Where I work now, the interviewing process is much more civilized. We send the specs for a small program along with some unit tests, and give the applicant however long they'd like to complete it. It should take a page or two of code and a couple of hours to complete at most. One might worry that people would cheat, but that hasn't been my experience. Most applicants never submit a solution at all. I suspect this is because they couldn't get their solution to pass the unit tests. (What we ask them to do, is not difficult. Anyone who passed a college course in software engineering with a grade better than a C should have absolutely no problem completing the assignment.)

So, then some fraction of applicants actually complete the assignment. These submissions show that the vast majority of so-called software engineers -- or at least those who are looking for jobs -- can't code their way out of a paper bag. I.e., most of the submissions are grossly inefficient and hugely over-engineered or under-engineered.
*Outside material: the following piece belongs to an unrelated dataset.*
First-principles data

HSE06 hybrid DFT run on As1 Sc1 Te1 (#129) finished: formation energy = -1.1 eV per atom
MACE-MPA-0 (machine-learned potential) run on Ba2 In2 O5 (#123) finished: lowest optical phonon at the zone centre (negative if imaginary) = 38.59 cm⁻¹
r2SCAN meta-GGA run on Lu1 O4 Ta1 (#13), +0.8% uniaxial strain along [010] finished: volume = 12 Å³ per atom; vs expt.: unstrained Lu1 O4 Ta1 (P2/c): volume 11.92 Å³/atom (diffraction)
DD-RSH-CAM run on Al1 B1 Ga1 P3 (#20), on the lattice of GaAlBAs3 finished: calculated smallest direct gap = 2.218 eV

Finally, a few of the submissions are passable (rarely do we get a truly excellent solution, which is kind of sad), so we have them come in, and as part of the interview, we'll have them go over their code a bit and explain why they made certain design decisions, etc.

If you ask me, this process gives us a much better idea of how someone would perform in the real world of being a software engineer and any amount of coding on a whiteboard ever could.


I really, really like this approach.

It beats the whiteboard quiz in every aspect.

It is not only a far more pleasant experience for the interviewee, but it also represents the candidates real world programming skills more accurately.


You can learn a lot about a programmer, the way he thinks etc by asking very simple questions .. my favorites being "reversing a string" and frequency of characters in a given sentence etc.


But thats just another popular interview question that all developers have memorized. So in python every developer you ask will just say s[::-1], they aren't even going to think about it.

I prefer hiring based on Github or having them design a small project.


> Bonus points if the candidate correctly states this as "memorization" (rather than the more generic "caching").

Probably an autocorrect mishap there.


An unfortunately placed one at that.